Music

Album Review: Neil Young and Bluenote Café – Bluenote Café

Since Bob Dylan’s ‘Bootleg Series’ popularised the format, any artist sufficient in stature and back catalogue is now almost obligated to author an archival series of rarities and live tracks. Young’s variant, the appropriately monikered Neil Young Archives Performance Series, has been kicking around since 2006 and so far amassed eight live albums, leaping around his discography to present remarkable gigs from a myriad of periods. Bluenote Café is among the most interesting.

Few artists besides Dylan have had the longevity or taken as many creative left turns as Neil Young. From pastoral folk to the ‘Godfather of Grunge’ via blistering thirty-minute psychedelic jams, Young has had the following he’s garnered principally for always being true to himself at that given moment, as opposed to any greater urge for quality control.

Notoriously during the 1980s, he changed labels (from Reprise to Geffen) and released a string of unexpected and perplexing experiments, of which the 1982 vocoder and synth excursion Trans is probably his most famous. Bluenote Café’s recordings, however, are taken from the This Note’s For You tour – one of his now lesser-remembered albums, though at the time a return to both form and Reprise, with the unexpected addition of a horn section.

“It’s a brassier sound than typical Young, as he and the band entire saunter and swing across 21 bluesy, breezy and smouldering tracks”

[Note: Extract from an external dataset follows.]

crystal	space group	theory	remark	result
LaIrPtSi2	P4/nmm	ML-r²SCAN	-	modulus of rigidity (G) 81 GPa
CaYInPt	P4mm	ML-r²SCAN	-	bulk modulus B 63 GPa
YScO3/PbTiO3 on KTaO3(001)	-	an ML model of a dielectric-dependent hybrid with spin–orbit coupling	this method failed a lab check	VBM of YScO3 relative to PbTiO3 -1.14 eV
ScSbTe3	P21/m	ML-HSE06 with spin-orbit coupling where it matters, averaged at 300 K, over all directions	-	direction-averaged hole mass from HSE06 0.42 m₀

The songs on Bluenote Café, Young’s fourth release in two years, also prominently feature horns, giving the album a distinct flavour some of his other live records lack. Also significant and immediately noticeable on scanning the track list is the almost blanket omission of recognisable tunes; both hits and fan favourites are ignored in favour of those best served by this particular sonic palette. It means that, going in, Bluenote Café is something of a daunting experience (at 146 minutes it’s a long haul even by Neil Young standards) but one which rewards the time and patience.

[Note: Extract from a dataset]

Properties predicted by machine learning for possibly hypothetical materials (not first-principles results)

With ML-DFT-r2SCAN, we obtain for amorphous Ti-doped SiO2 (23 cation % Ti) (remark: a learned potential made the glass) an E_form of -2.94 eV/atom.

Calculations on the interface between NiSb and O-terminated diamond(111) with ML-r²SCAN with HSE06 band edges (remark: this method failed a lab check) yield an Ec − EF at the interface of 4.02 eV.

Calculations on Li4NaCl5 [P3m1] with ML-DFT-r2SCAN yield an effective hole mass of 3.4 m_e.

Calculations on a Sb-on-Te antisite (SbTe) in MgAlSb4Te [#2] with ML-DD-RSH-CAM (remark: further charges may be stable) yield a transition level ε(0/+) measured from the VBM of 0.15 eV.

What makes this release stand against Young’s many other live albums is absolutely the backing band (also titled Bluenote Café). Between the ten people on stage most of the time, just two are wielding guitars, the rest keys, drums and the aforementioned horns. It’s a brassier sound than typical Young, as he and the band entire saunter and swing across 21 bluesy, breezy and smouldering tracks that represent both a welcome change for us, and what was a breather for Young.

Squealing guitar and classic Rock ’n’ Roll-R’n’B vintage riffs, coupled with moody jazz lines, marks the experience as decidedly vintage in approach, but the clarity of the recording is decidedly current. This is not particularly surprising, considering how crotchety Young can get over sound quality – his Pono player is marketed towards audiophiles (though the allegedly superior difference in audio quality has been found to be barely discernible in studies). The importance of this here is that it hardly sounds like a live album, joining perhaps only The Name of this Band is Talking Heads in the lonely but revered ranks of crystal clear, substantial, worthwhile and underheard vintage documents. It’s not a curio, it’s kinda essential.

“It serves as a vital addition to the expansive Neil Young canon, while remaining set to be one of the most significant archive reissues of any artist this year”

It’s hard to locate standout tracks, and that’s an excellent complaint. Despite the languid pace of a number of tunes, Bluenote Café as a whole never drags, and in fact the most memorable and vital tracks are the album’s longest. The thirteen-minute ‘Ordinary People’ – which was finally released on 2007’s Chrome Dreams II nineteen years after its recording here – is grandiose and elegiac; a track that continued Young’s tradition of impassioned epics starting with ‘Cortez the Killer’ and ‘Like a Hurricane’, and continuing through ‘Crime in the City’ (also included in this set) and ‘Natural Beauty’.

The other track of great significance is album-closer ‘Tonight’s the Night’. Here it acts as a sort of song-breakdown, dissecting one of the most famous products of the “Ditch Trilogy” into a ceaselessly chugging rhythm, voice and trademark guitar squeals. It ebbs and flows for twenty minutes, building to bombastic trombone/trumpet blasts and vertiginous guitar histrionics, before simmering back to choral chants of the eponymous lyric and mournful harmonica, then rising for just one more blast, just one more blast, just one more, until the final triumphant two minute hurrah.

Though you’ll probably rarely have the free time to listen to Bluenote Café straight through, it nevertheless works as a cohesive unit as much as clusters of songs. It may well be the best Archive Performance entry yet, and that’s including the homestead troubadour melancholia of Massey Hall 1971 and the Crazy-Horse-on-a-good-day soloing of Fillmore 1970. It serves as a vital addition to the expansive Neil Young canon, while remaining set to be one of the most significant archive reissues of any artist this year.